IIRC, the argument was that there exist a special manoeuvre which can make it possible to save the plane by slowing down the the plane airspeed so the pilots can manually turn the wheels controlling the trim. So some pilots were claiming that "no American pilot would let this happen", I guess due to their superior training.

It wasn't just a distasteful position, but also the largest American 737 MAX operator opted in for the extra safety package which included a second angle of attack sensor and "sensors disagree" light which would have reduced the chances of this happening anyway[0].

Making faulty planes then selling the extra features for detecting the faults and claiming that if you can't fly a faulty plane you are not a good pilot is psychopathic IMHO.

[0] : https://www.nytimes.com/2019/03/21/business/boeing-safety-fe...


Boeing looking lustfully at the B2B SaaS market


My pilot neighbor, who is a captain at a major domestic us airline that flys maxes, also blamed foreign airlines pilots for lack of proper training.


What proper training? Boeing deliberately decided not to document the new behavior, and the entire point of MCAS was to avoid needing new pilot training.

Sounds like your pilot neighbor is just a bigot.



What was the training? From what I read the plane was sold as being flown without the need for new training to counter the Airbus jet?
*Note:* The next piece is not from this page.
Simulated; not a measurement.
{"formula": "RbAg2Br3", "space_group": "Cmcm", "property": "orbital make-up of the electronic states", "method": {"name": "r²SCAN+rVV10, with Löwdin's projections of the states", "program": "our DFT code", "known_error": "In our tests on 61 crystals, our DFT code and VASP agreed within 0.05 eV on a centre and 1 point on a share nine times in ten, but another choice of orbitals often changes a share by 10 to 60% of itself, and typically moves a centre by 0.1 eV, or by 0.3 for an early metal's d and 0.7 for a metal's p."}, "notes": ["Our DFT code projects the states on free atoms' orbitals, made orthogonal by Löwdin's method, and our own script averages over energy, so counts and shares are approximate.", "A shell's centre is the mean energy of the middle 80% of its filled states, over all its element's atoms, and its marks are the means around their 10% and 90% points. Its count includes its share of the bonds, so a formally empty shell has one too.", "Energies are from the valence-band top, and states are counted down to −12 eV, or −17 for Rb 4p and Br 4p. A shell may have gaps between its marks, so its centre is a mean and needn't be a level. Weight in a distant band can pull a mark far out, and the centre too.", "The shares of the highest filled and the lowest empty state are means over any states that are degenerate with them. Those within 0.3 eV can differ, since a flatter band nearby can outweigh that state.", "These states are calculated without spin–orbit coupling, which would split Br 4p and Rb 4p.", "The remaining notes are on the crystal's structure and ground state.", "r²SCAN+rVV10 puts Cu's and Ag's filled d levels too high, so such a compound's gap is typically 1 to 2 eV too narrow, and can close."], "caution": "Some of these results are doubtful; see the notes after them.", "structure": {"cell": {"a": 10.034, "b": 13.369, "c": 5.64}, "sites": [["Rb", "4c", 0, 0.2175, 0.25], ["Ag", "8e", 0.3094, 0, 0], ["Br", "4c", 0, 0.6139, 0.25], ["Br", "8g", 0.1969, 0.8553, 0.25]], "relaxed_in": "r²SCAN+rVV10", "starting_structure": "a calculated one from the Alexandria database"}, "values": {"filled_shells": {"Rb 4p": {"electrons_per_atom": 6.0, "centre_eV": -9.92, "lower_mark_eV": -10.0, "upper_mark_eV": -9.9}, "Ag 4d": {"electrons_per_atom": 9.9, "centre_eV": -2.5, "lower_mark_eV": -3.8, "upper_mark_eV": -0.7}, "Br 4p": {"electrons_per_atom": 5.6, "centre_eV": -2.03, "lower_mark_eV": -3.8, "upper_mark_eV": -0.4}}, "shares_within_0.3_eV_of_the_valence_band_top_percent": {"Br 4p": 66, "Ag 4d": 32, "the rest": 2}, "shares_within_0.3_eV_of_the_conduction_band_bottom_percent": {"Br 4p": 17, "Ag 4d": 2, "the rest": 80}, "shares_of_the_highest_filled_state_percent": {"Br 4p": 72, "Ag 4d": 26, "the rest": 2}, "shares_of_the_lowest_empty_state_percent": {"Br 4p": 13, "Ag 4d": 3, "the rest": 84}}, "ground_state": {"method": "r²SCAN+rVV10", "program": "our DFT code", "energy_above_hull_meV_per_atom": 40, "magnetic_order": "none"}, "notes_on_the_results": {"notes": ["The highest energy at which Rb 4p holds most of the states is −9.83 eV, and the next band begins 5.25 eV above that.", "The rest of the states lies in shells that aren't named, such as most elements' outer s, or in no orbital, as between the atoms. At the conduction-band bottom it is so large that the named shells are a poor description. Most metals' empty p shells aren't projected on, so their neighbours' counts and shares take in part of that weight."]}, "run_times": {"this_property": ["Our DFT code, r²SCAN+rVV10 single point with density of states (12 atoms, 45 k-points, 490-point k-mesh for the density of states): 29 s on 16 vCPUs (Intel Xeon)."]}}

Our club has few professional pilots and iirc their more or less shared opinion was that boeing fucked up, but the expectation was that pilots training should have prevented the crashes. Regardless of Airbus, Boeing expectation still is that pilots can fly with minimum automation, and if something is wrong / odd they know how to disable it all, take full control, gain altitude and figure things out.


iirc the proper course of action for this failure condition was to perform manual cutoff of the stabilizer trim, which is considered a mandatory memory item for flying even normal Boeing 737s (non max)

basically, on runway stabilizer events, you must know to turn off the autopilot: https://www.johanpercherin.info/airline-pilot-training/boein...

apparently the differences in training have resulted in the lack of knowledge in this area for foreign pilots, which turned a recoverable failure into an irrecoverable one

disclosure I'm just going from memory from reading about 737 max analysis, there might be more to it than thi

Edit: as expected the situation is more nuanced, see here for elaboration on why even successfully performing stab trim cutoff may not have been sufficient: https://news.ycombinator.com/item?id=35769100


Which airline does he fly for? Hopefully one of the ones already on my shit list and I don’t have to add a new one…


Not only that but the flight test software written by the offshored 9$/h Indian contractors sure didn't help...


Can you share a link to this? I would like to read up more on the conditions that the flight test software was made.